## Your objective
In the material below, the lines from the one containing "Co2Fe2O11Sr5 (I4/mmm, No." through the one containing "SrCa3Pt & Pmn2_1" are to be given again exactly, ends included, and no others.

## Task input
++++++

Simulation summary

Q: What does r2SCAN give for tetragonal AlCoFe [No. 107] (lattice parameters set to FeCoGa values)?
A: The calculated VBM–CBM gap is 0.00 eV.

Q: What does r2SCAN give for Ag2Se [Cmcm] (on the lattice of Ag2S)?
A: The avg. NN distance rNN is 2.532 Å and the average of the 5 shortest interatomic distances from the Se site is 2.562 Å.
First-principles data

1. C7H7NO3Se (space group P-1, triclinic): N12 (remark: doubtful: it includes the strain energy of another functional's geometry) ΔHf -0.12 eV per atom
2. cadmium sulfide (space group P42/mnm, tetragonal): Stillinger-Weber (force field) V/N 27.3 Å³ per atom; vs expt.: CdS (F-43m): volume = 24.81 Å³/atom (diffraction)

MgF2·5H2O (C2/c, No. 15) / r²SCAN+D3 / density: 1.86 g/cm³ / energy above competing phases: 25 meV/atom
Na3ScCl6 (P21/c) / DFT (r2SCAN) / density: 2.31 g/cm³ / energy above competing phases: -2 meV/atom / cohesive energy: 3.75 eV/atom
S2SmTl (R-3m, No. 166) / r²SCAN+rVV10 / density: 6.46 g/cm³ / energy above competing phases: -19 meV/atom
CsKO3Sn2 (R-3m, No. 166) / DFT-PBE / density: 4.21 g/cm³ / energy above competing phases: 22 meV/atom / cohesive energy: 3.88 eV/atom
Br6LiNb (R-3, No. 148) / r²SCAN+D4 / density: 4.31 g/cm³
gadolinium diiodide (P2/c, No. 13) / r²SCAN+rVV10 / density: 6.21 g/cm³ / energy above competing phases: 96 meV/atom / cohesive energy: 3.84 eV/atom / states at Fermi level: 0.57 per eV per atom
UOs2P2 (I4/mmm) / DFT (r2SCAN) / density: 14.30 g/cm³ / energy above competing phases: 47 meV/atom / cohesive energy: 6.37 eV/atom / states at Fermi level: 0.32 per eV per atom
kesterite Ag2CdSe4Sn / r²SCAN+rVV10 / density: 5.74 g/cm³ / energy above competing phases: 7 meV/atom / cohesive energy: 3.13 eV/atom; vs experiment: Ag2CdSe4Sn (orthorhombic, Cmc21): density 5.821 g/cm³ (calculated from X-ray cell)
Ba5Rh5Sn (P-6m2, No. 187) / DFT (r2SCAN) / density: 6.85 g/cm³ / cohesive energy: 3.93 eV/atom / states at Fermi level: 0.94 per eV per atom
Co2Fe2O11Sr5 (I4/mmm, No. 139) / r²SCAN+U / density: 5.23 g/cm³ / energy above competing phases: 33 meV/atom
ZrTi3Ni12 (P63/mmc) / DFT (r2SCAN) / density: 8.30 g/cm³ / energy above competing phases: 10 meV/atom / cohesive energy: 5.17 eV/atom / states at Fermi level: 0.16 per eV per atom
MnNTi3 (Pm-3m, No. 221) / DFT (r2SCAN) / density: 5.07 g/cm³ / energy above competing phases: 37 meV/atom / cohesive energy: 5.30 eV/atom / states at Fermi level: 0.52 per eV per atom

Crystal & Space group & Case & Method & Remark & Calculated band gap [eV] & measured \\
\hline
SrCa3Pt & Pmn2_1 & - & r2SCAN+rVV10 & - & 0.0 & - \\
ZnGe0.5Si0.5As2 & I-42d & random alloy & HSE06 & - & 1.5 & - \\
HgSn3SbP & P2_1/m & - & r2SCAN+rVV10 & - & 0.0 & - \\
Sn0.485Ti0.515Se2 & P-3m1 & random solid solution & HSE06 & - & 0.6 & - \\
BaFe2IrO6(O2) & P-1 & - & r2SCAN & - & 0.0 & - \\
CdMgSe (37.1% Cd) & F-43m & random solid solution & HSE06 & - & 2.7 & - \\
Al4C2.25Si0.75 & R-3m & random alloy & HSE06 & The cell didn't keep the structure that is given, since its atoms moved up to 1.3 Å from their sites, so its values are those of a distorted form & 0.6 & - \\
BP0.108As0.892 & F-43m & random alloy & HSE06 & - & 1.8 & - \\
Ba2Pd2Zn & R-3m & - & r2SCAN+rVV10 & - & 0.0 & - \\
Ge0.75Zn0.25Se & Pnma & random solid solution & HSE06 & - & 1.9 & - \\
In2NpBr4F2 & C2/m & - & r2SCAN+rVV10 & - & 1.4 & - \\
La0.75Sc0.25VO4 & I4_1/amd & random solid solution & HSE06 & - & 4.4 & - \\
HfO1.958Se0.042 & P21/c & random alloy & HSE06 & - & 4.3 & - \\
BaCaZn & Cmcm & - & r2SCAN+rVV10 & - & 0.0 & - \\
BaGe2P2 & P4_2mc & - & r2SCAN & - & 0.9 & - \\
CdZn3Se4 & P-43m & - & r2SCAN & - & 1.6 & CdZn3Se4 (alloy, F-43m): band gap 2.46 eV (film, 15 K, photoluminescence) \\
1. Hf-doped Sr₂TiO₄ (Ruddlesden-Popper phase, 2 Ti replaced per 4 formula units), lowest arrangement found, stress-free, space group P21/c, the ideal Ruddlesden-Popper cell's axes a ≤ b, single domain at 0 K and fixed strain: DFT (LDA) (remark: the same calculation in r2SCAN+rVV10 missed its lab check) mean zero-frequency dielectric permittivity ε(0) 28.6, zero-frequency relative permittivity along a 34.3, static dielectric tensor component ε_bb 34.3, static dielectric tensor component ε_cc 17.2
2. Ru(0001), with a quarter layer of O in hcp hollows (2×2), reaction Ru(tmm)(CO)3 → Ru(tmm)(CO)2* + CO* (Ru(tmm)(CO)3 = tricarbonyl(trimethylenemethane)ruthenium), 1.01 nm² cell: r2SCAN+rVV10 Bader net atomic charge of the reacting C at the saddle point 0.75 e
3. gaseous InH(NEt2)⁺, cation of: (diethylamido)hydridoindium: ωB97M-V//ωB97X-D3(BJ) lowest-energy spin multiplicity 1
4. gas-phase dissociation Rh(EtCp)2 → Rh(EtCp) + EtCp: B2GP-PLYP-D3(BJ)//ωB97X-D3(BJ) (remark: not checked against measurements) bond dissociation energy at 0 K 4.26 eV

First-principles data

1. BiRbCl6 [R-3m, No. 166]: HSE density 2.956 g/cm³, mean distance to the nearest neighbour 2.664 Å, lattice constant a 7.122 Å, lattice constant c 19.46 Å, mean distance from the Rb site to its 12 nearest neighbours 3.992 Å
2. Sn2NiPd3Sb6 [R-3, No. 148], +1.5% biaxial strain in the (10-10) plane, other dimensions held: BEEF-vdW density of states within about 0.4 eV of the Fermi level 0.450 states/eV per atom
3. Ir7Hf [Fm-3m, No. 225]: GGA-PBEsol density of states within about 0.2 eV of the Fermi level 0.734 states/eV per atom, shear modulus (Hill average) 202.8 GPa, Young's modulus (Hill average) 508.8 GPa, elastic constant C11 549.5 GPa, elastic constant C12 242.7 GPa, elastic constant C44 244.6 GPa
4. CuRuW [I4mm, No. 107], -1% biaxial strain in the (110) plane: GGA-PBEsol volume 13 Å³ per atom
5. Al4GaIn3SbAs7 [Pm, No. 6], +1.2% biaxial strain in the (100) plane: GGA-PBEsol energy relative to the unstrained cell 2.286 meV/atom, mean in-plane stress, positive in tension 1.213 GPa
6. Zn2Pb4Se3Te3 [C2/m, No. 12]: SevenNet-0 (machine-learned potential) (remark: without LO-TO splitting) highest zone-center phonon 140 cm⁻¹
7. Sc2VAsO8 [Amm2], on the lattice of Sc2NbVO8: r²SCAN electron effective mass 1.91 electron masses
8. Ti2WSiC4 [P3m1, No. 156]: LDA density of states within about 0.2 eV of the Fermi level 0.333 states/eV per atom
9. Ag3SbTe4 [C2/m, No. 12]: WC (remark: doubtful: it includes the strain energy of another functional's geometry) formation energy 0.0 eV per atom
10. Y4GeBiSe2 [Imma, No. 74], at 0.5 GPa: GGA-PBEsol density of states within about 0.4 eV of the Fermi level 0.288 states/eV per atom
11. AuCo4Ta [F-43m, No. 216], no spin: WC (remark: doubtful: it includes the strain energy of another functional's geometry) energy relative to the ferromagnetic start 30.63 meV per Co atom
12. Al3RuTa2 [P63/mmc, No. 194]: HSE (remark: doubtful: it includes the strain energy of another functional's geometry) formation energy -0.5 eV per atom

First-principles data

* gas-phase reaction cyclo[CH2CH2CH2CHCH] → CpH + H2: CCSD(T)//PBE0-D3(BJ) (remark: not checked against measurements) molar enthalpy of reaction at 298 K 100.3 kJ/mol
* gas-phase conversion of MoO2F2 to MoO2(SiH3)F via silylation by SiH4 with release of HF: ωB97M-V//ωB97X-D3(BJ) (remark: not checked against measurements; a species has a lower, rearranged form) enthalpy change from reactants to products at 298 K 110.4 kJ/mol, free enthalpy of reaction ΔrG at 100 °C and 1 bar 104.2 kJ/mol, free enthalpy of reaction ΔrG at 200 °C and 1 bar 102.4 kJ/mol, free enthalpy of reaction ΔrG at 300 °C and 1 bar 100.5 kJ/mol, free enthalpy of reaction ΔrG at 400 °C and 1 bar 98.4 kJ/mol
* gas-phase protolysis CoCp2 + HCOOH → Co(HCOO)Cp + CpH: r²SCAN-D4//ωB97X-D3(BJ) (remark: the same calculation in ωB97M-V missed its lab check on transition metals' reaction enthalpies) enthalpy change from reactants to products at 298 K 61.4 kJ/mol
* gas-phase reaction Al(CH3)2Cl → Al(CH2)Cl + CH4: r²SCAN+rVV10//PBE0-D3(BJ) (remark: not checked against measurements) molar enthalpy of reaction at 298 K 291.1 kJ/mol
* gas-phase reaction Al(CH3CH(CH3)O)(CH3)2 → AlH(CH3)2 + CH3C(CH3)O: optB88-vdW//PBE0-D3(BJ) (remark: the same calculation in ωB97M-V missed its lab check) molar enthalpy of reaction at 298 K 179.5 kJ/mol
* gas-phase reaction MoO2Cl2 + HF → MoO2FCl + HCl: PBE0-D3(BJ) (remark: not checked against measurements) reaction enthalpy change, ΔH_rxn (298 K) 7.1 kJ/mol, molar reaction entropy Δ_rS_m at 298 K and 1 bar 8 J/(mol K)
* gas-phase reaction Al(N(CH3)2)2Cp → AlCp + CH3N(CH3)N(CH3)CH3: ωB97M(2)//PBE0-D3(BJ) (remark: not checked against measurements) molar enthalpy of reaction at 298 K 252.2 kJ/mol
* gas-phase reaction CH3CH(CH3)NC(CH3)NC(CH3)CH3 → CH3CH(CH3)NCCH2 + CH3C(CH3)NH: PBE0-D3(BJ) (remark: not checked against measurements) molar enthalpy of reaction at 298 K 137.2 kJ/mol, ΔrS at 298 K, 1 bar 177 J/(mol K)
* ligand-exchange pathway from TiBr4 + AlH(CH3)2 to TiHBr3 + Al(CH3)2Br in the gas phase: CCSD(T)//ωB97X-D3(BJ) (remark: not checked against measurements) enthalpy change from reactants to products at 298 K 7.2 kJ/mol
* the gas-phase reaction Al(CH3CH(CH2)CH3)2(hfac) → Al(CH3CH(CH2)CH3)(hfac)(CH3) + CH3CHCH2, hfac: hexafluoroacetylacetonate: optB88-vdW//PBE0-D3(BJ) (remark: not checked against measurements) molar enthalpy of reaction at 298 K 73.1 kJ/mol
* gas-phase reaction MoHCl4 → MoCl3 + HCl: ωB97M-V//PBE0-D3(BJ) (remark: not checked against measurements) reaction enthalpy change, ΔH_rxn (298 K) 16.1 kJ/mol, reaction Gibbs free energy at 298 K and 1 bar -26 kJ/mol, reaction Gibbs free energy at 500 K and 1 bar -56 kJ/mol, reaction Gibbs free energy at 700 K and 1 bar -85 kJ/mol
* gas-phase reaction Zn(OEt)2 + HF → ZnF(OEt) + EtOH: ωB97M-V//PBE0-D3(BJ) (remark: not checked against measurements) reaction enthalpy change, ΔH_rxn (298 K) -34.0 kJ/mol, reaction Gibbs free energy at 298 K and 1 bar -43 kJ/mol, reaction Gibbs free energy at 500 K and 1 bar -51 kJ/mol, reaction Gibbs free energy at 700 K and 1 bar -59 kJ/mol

++++++

## Solution for this exercise
Co2Fe2O11Sr5 (I4/mmm, No. 139) / r²SCAN+U / density: 5.23 g/cm³ / energy above competing phases: 33 meV/atom
ZrTi3Ni12 (P63/mmc) / DFT (r2SCAN) / density: 8.30 g/cm³ / energy above competing phases: 10 meV/atom / cohesive energy: 5.17 eV/atom / states at Fermi level: 0.16 per eV per atom
MnNTi3 (Pm-3m, No. 221) / DFT (r2SCAN) / density: 5.07 g/cm³ / energy above competing phases: 37 meV/atom / cohesive energy: 5.30 eV/atom / states at Fermi level: 0.52 per eV per atom

Crystal & Space group & Case & Method & Remark & Calculated band gap [eV] & measured \\
\hline
SrCa3Pt & Pmn2_1 & - & r2SCAN+rVV10 & - & 0.0 & - \\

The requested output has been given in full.